Collective agreements for most workers
He also stressed that the European directive on adequate minimum wages, which aims to ensure that 80% of workers are covered by collective agreements, “remains a core priority for us, both at national and European level”.
Reflecting on the past three years in office, the President noted that the government was required to manage multiple crises, including the impact of the war in Ukraine and other challenging developments in the region.

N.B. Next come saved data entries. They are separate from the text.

Simulation summary

crystal & system & functional & remark & result \\
\hline
Fm-3m MgS(100) on Pna21 BiInO3(110) & - & r²SCAN+rVV10 & - & ideal work of separation (W_sep) 0.77 J/m2; shortest interatomic distance across the interface 1.97 angstrom; potential step due to the interface dipole 0.37 eV \\
interface between palladium monosilicide and silicon(001), with F segregated at the interface & - & DFT-r2SCAN & - & γ_int 0.27 J/m2 \\
Nb on c-BN(110) & - & r²SCAN with HSE06 band edges & this method failed its lab check & φBn 3.07 eV; φBp 2.71 eV \\
I-4 ZnAl2Se4(100) on Pm-3m CsPbF3(100) & - & r²SCAN+rVV10 & - & ideal work of separation (W_sep) 0.15 J/m2; shortest interatomic distance across the interface 3.03 angstrom; potential step due to the interface dipole 0.21 eV \\
Zr₀.₉Si₀.₁O₁.₂₂N₀.₅₂/4H-SiC insulator-semiconductor interface & - & dielectric-dependent PBE0 & a learned potential made the glass & calculated forbidden gap width of the dielectric 4.060 eV \\
Hg₀.₃₇₅Cd₀.₁₂₅Mg₀.₅S/GaPSb (Sb content 25%) interface grown on MgS₀.₈₇₅Se₀.₁₂₅(110) & - & HSE06 + spin-orbit coupling & this method failed a lab check: barrier for electrons & band offset CBM(GaP₀.₇₅Sb₀.₂₅) − CBM(Hg₀.₃₇₅Cd₀.₁₂₅Mg₀.₅S) 0.701 eV \\
P6/mmm TaB2(10-12) on P4/nmm SrTiN2(001) & - & r²SCAN+rVV10 & this method failed a lab check: work of separation & ideal work of separation (W_sep) 1.94 J/m2 \\
Ia-3 Sc2O3(100) on I4/mmm Ca2ZnN2(001) & - & r²SCAN+rVV10 with HSE06 band edges & - & band offset VBM(Sc₂O₃) − VBM(Ca₂ZnN₂) -3.41 eV; band offset CBM(Sc₂O₃) − CBM(Ca₂ZnN₂) 0.67 eV \\
Sc2Pt on AlN(10-10) & - & r²SCAN with HSE06 band edges & this method failed its lab check & φBn 1.97 eV; φBp 3.64 eV \\
tetragonal Cu₂ZnSiTe₄(001)/tetragonal actinium oxychloride (001) junction & - & r²SCAN+rVV10 & - & ideal work of separation (W_sep) 0.47 J/m2; shortest interatomic distance across the interface 2.40 angstrom; potential step due to the interface dipole 0.13 eV \\
interface between crystalline beryllium and alumina, with 4.5 O/nm² at the interface & - & DFT-r2SCAN & a learned potential made the glass; this method failed its lab check & effective workfunction Φ_eff 3.728 eV \\
tetragonal TiGa₃(001)/fluorite calcium fluoride (110) junction & - & r²SCAN+rVV10 & this method failed a lab check: work of separation & ideal work of separation (W_sep) 0.73 J/m2 \\
I-42d CuBSe2(110) on R-3m RbLuS2(10-14) & - & r²SCAN+rVV10 & - & ideal work of separation (W_sep) 0.34 J/m2; shortest interatomic distance across the interface 2.25 angstrom; potential step due to the interface dipole 0.61 eV \\
Ga₀.₇Al₀.₃O₁.₅/4H-SiC insulator-semiconductor interface & - & r²SCAN with hybrid band edges & a learned potential made the glass & band offset VBM(4H-SiC) − VBM(Ga₀.₇Al₀.₃O₁.₅) 2.746 eV \\
Cmcm ZrSi2(010) on P-31m PbSb2O6(10-12) & - & r²SCAN+rVV10 with HSE06 band edges & this method failed a lab check: a barrier's change between two metals on one substrate & φBn 0.10 eV; φBp 3.11 eV \\
tungsten disilicide (110)/ML gallium selenide & - & r²SCAN+rVV10 & - & energy per unit area to separate the interface into unrelaxed slabs 0.627 J/m2; interfacial separation d_int 2.857 angstrom; work function Φ of the contact 4.309 eV; vacuum level shift on adding the 2D layer -0.284 eV \\
monolayer PdSe2 on Re(10-10) & - & r²SCAN+rVV10 with HSE06 band edges & the sheet didn't stay whole; this method failed a lab check: a barrier's change between two contacts, against spectra & φBn 1.288 eV; φBp 0.957 eV \\
interface between magnesium diboride and zinc oxide (000-1) & - & DFT-r2SCAN & - & γ_int -2.68 J/m2 \\
NbGe2 on ZnO(10-10) & - & DFT-r2SCAN & - & γ_int 0.86 J/m2 \\
Im-3m Ta(100) on Pmn21 Cu2MgSiSe4(010) & - & r²SCAN+rVV10 with HSE06 band edges & this method failed a lab check: a barrier's change between two metals on one substrate & φBn 1.03 eV; φBp 1.08 eV \\
substitutional B on the Si site at the ZrSi₂(010)/Si(001) interface & 1.69×10¹⁴ cm⁻² & DFT-r2SCAN & a lone dopant may differ; an idealized interface; this method failed its lab check & n-type SBH modulation by the interfacial dopant, relative to the undoped contact 0.32 eV \\
rutile iridium oxide (100)/tetragonal Hf₅Te₄(110) junction & - & r²SCAN+rVV10 & - & ideal work of separation (W_sep) 2.49 J/m2; shortest interatomic distance across the interface 1.95 angstrom; work function of IrO₂ minus that of Hf₅Te₄ 2.67 eV \\
tetragonal tungsten disilicide (001) deposited on cubic calcium telluride (100) & - & r²SCAN+rVV10 with HSE06 band edges & this method failed a lab check: a barrier's change between two metals on one substrate & φBn 0.45 eV; φBp 1.57 eV \\
P-4m2 AlInAs2(100) [zincblende (110)] on P-4m2 AlGaAs2(112) [zincblende (110)], fit 4 & - & r²SCAN+rVV10 & not checked against measurements & band offset VBM(AlInAs₂) − VBM(AlGaAs₂) 0.13 eV; band offset CBM(AlInAs₂) − CBM(AlGaAs₂) -0.11 eV \\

When Cyprus’ economic performance is compared with that of major European economies such as Germany and France, it demonstrates both the effectiveness of the government’s policies and the resilience of the Cypriot economy, he argued.
Full employment
He also highlighted that unemployment has fallen to historically low levels, while full employment has effectively become a reality for the first time since 2008.
Responding to critics who argue that strong economic indicators are meaningless if they do not translate into prosperity for citizens, the President said that the country’s economic performance means cheaper borrowing costs for the state, businesses and households, while strong economic indicators attract high-quality investments that create better-paid jobs.
Economic indicators have knock-on effect
According to President Christodoulides, these economic indicators have also contributed to Cyprus receiving 27 consecutive credit rating upgrades from all major rating agencies since the government took office in March 2023, placing the country back in Category A for the first time since 2010-2011.
These upgrades are not merely numbers, he said, noting that they represent a vote of confidence in the responsible economic policy Cyprus is pursuing and have “a direct positive impact on all of us, improving our daily lives in measurable ways and enabling targeted social interventions.”
He added that they also make it possible to implement a fairer tax reform, reduce the tax burden, increase disposable income and invest more in key areas such as defence, education, healthcare, housing and the welfare state.
Landmark pension reform
Following the tax reform, he also said, the government is now moving forward with “a landmark reform” of the pension system, the first substantial overhaul since 1980, he noted. He described the reform as a major step towards greater social justice, aimed at ensuring fairness for those who helped build the country’s prosperity.
“One of our key objectives is to substantially increase pensions, particularly for low-income pensioners,” he said.
Additional measures being promoted, he said, include ensuring the adequacy of pensions, revising the investment policy of the Social Insurance Fund and introducing a new governance framework for its investments.